Where the data below has the string "only", return the whole line.

*Records shown*
•••••
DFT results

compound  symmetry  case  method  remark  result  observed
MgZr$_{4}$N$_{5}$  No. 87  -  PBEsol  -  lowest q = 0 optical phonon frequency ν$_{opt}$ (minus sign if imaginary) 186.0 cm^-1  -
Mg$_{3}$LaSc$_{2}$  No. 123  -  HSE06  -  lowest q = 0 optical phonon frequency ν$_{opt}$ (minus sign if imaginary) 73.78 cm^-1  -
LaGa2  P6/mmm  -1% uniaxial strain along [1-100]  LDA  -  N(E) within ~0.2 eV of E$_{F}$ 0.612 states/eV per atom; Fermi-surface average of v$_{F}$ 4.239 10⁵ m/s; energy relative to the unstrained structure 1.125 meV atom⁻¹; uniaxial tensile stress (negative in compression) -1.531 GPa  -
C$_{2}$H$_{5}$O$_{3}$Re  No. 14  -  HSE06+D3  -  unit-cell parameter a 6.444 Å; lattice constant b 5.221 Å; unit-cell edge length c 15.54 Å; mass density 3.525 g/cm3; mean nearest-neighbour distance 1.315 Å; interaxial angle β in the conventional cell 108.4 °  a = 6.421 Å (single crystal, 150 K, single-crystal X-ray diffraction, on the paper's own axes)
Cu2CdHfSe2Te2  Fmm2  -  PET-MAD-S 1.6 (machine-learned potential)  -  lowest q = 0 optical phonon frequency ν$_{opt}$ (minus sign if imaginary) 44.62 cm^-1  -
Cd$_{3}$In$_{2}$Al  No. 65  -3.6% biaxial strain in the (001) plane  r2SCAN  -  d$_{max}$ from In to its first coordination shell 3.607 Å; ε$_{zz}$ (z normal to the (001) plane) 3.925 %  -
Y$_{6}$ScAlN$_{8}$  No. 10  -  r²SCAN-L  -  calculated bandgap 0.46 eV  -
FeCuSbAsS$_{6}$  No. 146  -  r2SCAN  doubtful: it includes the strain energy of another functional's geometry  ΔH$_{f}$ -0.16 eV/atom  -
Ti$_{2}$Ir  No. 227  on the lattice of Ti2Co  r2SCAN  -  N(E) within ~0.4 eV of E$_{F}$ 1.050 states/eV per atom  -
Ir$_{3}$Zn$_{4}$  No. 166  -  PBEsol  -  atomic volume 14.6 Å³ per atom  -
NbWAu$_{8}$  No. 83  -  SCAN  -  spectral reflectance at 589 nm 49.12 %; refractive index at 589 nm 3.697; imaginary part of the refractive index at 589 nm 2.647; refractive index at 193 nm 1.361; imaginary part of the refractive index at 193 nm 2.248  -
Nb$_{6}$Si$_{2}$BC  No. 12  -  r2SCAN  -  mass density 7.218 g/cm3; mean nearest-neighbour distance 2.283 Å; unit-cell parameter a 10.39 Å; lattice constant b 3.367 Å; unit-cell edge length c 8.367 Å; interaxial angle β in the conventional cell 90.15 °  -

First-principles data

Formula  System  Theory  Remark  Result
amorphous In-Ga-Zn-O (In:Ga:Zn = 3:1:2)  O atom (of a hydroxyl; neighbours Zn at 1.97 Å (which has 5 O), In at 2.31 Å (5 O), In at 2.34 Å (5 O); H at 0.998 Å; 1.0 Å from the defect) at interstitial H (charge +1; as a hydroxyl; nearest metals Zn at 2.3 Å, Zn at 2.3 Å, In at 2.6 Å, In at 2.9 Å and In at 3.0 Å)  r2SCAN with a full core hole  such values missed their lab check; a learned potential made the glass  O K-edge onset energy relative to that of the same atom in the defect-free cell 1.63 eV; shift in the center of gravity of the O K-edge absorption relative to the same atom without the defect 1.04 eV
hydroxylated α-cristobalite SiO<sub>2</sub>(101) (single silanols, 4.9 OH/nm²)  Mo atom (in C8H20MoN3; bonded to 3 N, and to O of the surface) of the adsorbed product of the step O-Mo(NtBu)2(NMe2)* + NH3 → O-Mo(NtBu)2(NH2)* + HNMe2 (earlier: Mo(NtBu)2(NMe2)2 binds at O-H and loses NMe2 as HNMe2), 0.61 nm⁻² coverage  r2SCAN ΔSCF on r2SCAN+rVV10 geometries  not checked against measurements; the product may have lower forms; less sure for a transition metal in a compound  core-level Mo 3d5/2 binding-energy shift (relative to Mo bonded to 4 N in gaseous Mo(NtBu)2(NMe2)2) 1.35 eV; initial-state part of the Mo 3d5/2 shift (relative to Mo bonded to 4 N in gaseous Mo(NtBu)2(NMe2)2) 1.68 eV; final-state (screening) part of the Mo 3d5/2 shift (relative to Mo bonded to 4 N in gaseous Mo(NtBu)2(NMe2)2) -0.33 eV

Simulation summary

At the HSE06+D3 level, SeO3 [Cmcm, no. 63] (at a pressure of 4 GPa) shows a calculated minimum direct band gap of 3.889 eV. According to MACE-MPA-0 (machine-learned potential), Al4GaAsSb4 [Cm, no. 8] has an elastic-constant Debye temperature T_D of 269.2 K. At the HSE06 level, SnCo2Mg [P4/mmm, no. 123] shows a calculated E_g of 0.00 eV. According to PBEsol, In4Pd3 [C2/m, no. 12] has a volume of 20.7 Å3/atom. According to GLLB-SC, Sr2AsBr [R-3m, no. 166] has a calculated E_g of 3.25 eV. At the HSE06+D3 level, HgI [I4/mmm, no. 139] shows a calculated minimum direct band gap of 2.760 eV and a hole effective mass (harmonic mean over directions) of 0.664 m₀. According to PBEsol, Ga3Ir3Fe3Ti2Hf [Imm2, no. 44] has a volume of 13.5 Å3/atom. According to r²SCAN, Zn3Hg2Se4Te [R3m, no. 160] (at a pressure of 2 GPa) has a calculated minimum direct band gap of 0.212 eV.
•••••
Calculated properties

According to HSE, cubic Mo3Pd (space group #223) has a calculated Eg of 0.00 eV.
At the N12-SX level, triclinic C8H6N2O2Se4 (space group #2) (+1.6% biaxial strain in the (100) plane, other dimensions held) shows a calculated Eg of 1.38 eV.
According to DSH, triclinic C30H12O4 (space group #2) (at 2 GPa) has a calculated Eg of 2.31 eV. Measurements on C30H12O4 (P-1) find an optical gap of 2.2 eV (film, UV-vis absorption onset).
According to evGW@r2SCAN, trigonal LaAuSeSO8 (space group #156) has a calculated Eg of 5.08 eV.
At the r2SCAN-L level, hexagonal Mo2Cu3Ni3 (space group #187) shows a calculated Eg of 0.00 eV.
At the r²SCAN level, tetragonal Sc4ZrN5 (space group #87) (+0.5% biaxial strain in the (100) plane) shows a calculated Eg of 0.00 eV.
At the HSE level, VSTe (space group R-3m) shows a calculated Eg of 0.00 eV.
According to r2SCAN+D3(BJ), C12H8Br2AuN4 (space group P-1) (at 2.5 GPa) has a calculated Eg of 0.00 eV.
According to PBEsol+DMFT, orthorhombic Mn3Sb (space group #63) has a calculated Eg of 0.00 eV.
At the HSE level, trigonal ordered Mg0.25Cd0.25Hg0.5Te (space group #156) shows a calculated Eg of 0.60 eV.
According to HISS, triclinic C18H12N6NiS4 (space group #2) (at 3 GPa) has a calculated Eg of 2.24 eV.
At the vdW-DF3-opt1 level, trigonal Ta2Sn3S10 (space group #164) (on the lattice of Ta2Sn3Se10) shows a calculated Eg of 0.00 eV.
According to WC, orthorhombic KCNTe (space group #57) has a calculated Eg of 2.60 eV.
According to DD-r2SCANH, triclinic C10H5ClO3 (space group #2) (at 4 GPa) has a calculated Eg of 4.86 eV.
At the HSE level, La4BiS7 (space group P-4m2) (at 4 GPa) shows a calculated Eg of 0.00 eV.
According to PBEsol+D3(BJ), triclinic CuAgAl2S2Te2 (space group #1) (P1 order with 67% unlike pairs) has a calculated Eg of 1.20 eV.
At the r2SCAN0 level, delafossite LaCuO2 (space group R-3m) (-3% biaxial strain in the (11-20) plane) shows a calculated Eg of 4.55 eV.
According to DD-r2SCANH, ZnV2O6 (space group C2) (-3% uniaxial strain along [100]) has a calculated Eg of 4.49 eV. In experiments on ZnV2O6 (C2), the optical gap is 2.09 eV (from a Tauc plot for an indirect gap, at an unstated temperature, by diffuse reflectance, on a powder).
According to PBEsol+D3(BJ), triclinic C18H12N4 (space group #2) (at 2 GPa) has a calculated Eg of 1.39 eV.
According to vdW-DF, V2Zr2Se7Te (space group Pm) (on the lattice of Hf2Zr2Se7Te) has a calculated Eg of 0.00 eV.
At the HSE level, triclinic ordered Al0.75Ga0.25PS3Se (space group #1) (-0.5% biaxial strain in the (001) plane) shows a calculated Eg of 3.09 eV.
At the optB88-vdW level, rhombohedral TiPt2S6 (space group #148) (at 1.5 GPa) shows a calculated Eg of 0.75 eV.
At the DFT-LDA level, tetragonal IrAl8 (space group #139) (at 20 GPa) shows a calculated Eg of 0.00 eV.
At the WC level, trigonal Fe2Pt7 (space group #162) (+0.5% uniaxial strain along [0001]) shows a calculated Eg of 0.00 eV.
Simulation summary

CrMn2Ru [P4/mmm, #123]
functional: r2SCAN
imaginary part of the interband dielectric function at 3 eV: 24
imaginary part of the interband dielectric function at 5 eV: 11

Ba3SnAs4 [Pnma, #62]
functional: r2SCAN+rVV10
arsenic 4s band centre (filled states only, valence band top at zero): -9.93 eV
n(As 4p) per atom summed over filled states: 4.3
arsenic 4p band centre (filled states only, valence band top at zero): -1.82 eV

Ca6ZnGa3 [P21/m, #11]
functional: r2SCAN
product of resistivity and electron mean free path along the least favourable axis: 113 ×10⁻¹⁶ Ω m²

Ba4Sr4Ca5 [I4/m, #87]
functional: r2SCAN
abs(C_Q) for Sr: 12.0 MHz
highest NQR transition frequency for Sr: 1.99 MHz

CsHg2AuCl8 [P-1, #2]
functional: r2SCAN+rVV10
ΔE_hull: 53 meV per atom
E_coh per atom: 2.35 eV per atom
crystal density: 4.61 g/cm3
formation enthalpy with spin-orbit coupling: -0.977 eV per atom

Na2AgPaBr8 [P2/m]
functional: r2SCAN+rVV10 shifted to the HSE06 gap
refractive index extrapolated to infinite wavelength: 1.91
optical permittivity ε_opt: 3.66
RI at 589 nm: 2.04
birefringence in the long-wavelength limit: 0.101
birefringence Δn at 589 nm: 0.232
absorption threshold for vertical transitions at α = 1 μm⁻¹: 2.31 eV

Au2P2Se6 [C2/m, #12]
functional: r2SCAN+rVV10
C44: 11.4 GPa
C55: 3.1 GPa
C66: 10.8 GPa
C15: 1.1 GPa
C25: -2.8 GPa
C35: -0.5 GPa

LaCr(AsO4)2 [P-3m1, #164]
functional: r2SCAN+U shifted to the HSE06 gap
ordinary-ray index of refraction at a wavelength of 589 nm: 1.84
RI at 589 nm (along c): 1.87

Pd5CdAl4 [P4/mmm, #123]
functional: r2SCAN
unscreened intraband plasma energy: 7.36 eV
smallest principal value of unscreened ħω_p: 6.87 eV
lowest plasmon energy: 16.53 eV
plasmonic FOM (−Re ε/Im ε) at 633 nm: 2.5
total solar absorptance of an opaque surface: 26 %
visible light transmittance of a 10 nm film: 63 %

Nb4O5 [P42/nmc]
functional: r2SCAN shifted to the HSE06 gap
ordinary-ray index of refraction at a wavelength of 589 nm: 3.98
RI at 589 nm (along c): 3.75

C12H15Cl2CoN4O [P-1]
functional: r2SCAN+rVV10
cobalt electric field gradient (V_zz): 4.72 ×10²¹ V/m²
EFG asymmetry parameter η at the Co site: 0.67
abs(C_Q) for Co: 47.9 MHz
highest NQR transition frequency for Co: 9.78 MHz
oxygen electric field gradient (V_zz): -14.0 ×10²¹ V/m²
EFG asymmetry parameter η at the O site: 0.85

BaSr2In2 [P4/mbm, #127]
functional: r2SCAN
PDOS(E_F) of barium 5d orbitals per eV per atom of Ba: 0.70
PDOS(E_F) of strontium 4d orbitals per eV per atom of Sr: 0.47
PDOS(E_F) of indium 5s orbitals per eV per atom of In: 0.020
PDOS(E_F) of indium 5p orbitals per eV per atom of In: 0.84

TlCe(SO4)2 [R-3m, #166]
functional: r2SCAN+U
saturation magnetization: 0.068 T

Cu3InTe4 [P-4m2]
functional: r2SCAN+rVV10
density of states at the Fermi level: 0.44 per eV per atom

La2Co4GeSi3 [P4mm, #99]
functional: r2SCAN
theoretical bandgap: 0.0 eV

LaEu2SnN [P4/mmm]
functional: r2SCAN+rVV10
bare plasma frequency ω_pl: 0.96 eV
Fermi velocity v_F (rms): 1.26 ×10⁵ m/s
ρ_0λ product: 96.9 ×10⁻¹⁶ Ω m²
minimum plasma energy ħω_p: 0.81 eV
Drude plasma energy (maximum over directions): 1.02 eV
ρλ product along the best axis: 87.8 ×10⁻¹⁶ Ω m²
•••••
*Response to this exercise*
arsenic 4s band centre (filled states only, valence band top at zero): -9.93 eV
arsenic 4p band centre (filled states only, valence band top at zero): -1.82 eV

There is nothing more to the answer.